■ WHAT THE TASK REQUIRES:
Within the records below is a range that opens at the line with "33.77 Å³/atom (diffraction) |" and closes at the line with "r2SCAN | 19.9 | - |". Return that range word for word, both ends included, and only that range.

[PROVIDED INFORMATION]

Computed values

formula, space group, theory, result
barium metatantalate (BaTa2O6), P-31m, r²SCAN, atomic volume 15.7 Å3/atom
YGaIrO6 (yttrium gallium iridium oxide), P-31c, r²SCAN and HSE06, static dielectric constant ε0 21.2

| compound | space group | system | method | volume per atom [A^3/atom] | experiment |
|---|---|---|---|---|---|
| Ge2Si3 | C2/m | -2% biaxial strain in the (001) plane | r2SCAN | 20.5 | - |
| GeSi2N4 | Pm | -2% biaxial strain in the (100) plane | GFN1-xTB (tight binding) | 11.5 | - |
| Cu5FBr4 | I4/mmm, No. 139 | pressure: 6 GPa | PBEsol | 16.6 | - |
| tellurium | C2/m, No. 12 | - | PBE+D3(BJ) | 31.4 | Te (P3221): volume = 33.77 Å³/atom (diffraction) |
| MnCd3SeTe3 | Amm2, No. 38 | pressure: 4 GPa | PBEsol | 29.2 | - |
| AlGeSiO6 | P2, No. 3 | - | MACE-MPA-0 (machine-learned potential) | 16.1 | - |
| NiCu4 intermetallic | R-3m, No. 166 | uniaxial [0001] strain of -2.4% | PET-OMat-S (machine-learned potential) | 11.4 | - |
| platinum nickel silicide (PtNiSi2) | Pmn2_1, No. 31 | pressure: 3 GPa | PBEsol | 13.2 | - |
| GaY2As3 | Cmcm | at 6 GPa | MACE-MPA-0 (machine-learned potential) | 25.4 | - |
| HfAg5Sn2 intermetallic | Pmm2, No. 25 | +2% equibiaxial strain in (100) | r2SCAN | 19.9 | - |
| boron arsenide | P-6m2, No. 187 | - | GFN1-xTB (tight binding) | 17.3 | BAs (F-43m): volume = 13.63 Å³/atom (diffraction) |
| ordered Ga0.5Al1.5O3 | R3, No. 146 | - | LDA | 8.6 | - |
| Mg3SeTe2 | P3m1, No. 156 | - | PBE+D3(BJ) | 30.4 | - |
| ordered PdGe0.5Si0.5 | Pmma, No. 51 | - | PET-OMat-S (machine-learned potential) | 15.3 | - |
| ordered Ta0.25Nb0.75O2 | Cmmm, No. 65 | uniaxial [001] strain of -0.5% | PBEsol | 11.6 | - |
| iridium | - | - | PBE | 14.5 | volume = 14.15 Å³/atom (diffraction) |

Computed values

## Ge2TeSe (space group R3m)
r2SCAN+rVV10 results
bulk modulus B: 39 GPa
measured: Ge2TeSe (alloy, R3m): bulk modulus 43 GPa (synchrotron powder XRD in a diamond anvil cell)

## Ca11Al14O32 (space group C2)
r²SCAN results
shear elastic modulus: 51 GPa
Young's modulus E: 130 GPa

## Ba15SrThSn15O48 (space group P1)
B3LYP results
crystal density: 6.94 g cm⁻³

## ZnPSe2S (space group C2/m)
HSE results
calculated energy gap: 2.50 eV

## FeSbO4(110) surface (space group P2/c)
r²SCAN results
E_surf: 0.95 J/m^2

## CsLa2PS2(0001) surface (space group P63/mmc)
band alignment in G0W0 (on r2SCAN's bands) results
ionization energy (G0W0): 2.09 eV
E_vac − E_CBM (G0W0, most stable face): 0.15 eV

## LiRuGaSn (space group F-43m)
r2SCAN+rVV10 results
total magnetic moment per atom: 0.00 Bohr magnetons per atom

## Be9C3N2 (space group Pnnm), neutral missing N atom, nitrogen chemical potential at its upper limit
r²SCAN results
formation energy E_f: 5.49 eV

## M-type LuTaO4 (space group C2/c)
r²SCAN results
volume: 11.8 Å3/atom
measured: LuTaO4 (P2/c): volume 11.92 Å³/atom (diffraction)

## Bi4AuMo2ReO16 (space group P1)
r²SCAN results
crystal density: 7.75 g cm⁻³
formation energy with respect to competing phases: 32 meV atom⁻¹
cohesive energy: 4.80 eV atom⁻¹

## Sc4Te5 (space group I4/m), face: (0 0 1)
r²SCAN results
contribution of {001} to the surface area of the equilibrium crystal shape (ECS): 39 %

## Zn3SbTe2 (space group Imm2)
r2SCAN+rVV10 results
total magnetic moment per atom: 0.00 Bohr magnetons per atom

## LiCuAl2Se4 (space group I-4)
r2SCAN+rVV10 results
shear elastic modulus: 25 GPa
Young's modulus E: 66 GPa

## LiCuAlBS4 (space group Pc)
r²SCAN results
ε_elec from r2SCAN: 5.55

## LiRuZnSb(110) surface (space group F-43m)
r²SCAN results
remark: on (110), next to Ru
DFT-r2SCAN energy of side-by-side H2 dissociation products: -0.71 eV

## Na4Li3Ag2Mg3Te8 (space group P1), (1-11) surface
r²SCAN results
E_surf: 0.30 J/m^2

[/PROVIDED INFORMATION]

■ PROBLEM SOLUTION:
| tellurium | C2/m, No. 12 | - | PBE+D3(BJ) | 31.4 | Te (P3221): volume = 33.77 Å³/atom (diffraction) |
| MnCd3SeTe3 | Amm2, No. 38 | pressure: 4 GPa | PBEsol | 29.2 | - |
| AlGeSiO6 | P2, No. 3 | - | MACE-MPA-0 (machine-learned potential) | 16.1 | - |
| NiCu4 intermetallic | R-3m, No. 166 | uniaxial [0001] strain of -2.4% | PET-OMat-S (machine-learned potential) | 11.4 | - |
| platinum nickel silicide (PtNiSi2) | Pmn2_1, No. 31 | pressure: 3 GPa | PBEsol | 13.2 | - |
| GaY2As3 | Cmcm | at 6 GPa | MACE-MPA-0 (machine-learned potential) | 25.4 | - |
| HfAg5Sn2 intermetallic | Pmm2, No. 25 | +2% equibiaxial strain in (100) | r2SCAN | 19.9 | - |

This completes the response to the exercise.